During those mid-winter visits, after breakfast and weather permitting, Dad said “Right, let’s go ferry across.”
Leaving Mum behind to help with lunch, Pat and I bundled up in our new scarves and fur-backed gloves, would march beside him along the promenade to the harbour. Even the sweet-smelling pine trimmed with tinsel, bells and painted walnut shells, gracing Hall Garth’s entrance, couldn’t beat the thrill of the gruff boatman standing and propelling us with effortless strokes of his oars from the South to the North pier.
The creaky old boat would be packed and murky water lapping the gunwale as he pushed off. The possibility he might topple in, the boat capsize, or we’d stumble on the slippery steps getting out, was worth the long walk back for the turkey and trimmings - or what was left of them.

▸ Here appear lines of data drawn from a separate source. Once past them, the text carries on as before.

Relaxed crystal structures

Pt2SnBi (P-6m2), relaxed in r2SCAN:
{"group": "P-6m2", "cell": {"a": 4.255, "c": 5.519}, "sites": [["Pt", "2g", 0, 0, 0.2447], ["Sn", "1c", "1/3", "2/3", 0], ["Bi", "1f", "2/3", "1/3", 0.5]]}

YPt2Al (Fm-3m), relaxed in r2SCAN:
{"group": "Fm-3m", "cell": {"a": 6.59}, "sites": [["Y", "4a", 0, 0, 0], ["Pt", "8c", 0.25, 0.25, 0.25], ["Al", "4b", 0.5, 0.5, 0.5]]}

ScPt2Si (Cmcm), relaxed in r2SCAN:
{"group": "Cmcm", "cell": {"a": 3.7, "b": 9.839, "c": 6.973}, "sites": [["Sc", "4c", 0, 0.0489, 0.25], ["Pt", "8f", 0, 0.3611, 0.0482], ["Si", "4c", 0, 0.7675, 0.25]]}

LuPt2Al (P63/mmc), relaxed in r2SCAN:
{"group": "P6_3/mmc", "cell": {"a": 4.285, "c": 9.045}, "sites": [["Lu", "2c", "1/3", "2/3", 0.25], ["Pt", "4f", "1/3", "2/3", 0.5854], ["Al", "2a", 0, 0, 0]]}

Pt2NiGe (Fmmm), relaxed in r2SCAN:
{"group": "Fmmm", "cell": {"a": 7.358, "b": 7.692, "c": 7.842}, "sites": [["Pt", "8f", 0.25, 0.25, 0.25], ["Pt", "8g", 0.1971, 0, 0], ["Ni", "8h", 0, 0.3012, 0], ["Ge", "8i", 0, 0, 0.2664]]}

DyPt2Si (Pnma), relaxed in r2SCAN:
{"group": "Pnma", "cell": {"a": 7.288, "b": 6.917, "c": 5.512}, "sites": [["Dy", "4c", 0.0264, 0.25, 0.1381], ["Pt", "8d", 0.1808, 0.0509, 0.5907], ["Si", "4c", 0.3785, 0.25, 0.8626]]}

Pt2CuIn (P4/mmm), relaxed in r2SCAN:
{"group": "P4/mmm", "cell": {"a": 4.039, "c": 3.779}, "sites": [["Pt", "2e", 0, 0.5, 0.5], ["Cu", "1a", 0, 0, 0], ["In", "1c", 0.5, 0.5, 0]]}

NdPt2B (P6222), relaxed in r2SCAN:
{"group": "P6_222", "cell": {"a": 5.451, "c": 7.997}, "sites": [["Nd", "3c", 0.5, 0, 0], ["Pt", "6i", 0.1538, 0.3076, 0], ["B", "3d", 0.5, 0, 0.5]]}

Every summer in the fifties, during the school holidays, we went to stay at Auntie May’s boarding house in Bridlington. The night before we left, Pat and I would lie in bed tossing and turning, innards knotted worse than on Christmas Eve. The vigil ended in the blue pre-dawn with a low call from the bottom of the stairs.
“All right, you two, you can get up now. Time to go.”
Only then did we fall out of bed, stagger downstairs and pull on our clothes waiting in a pile on the sofa. Shorts, knickers, socks and T-shirts. After we’d dressed and a mug of tea, we stumbled through the passage to the car, where the big brown suitcase filled with our summer clothes was already strapped on the luggage rack at the back.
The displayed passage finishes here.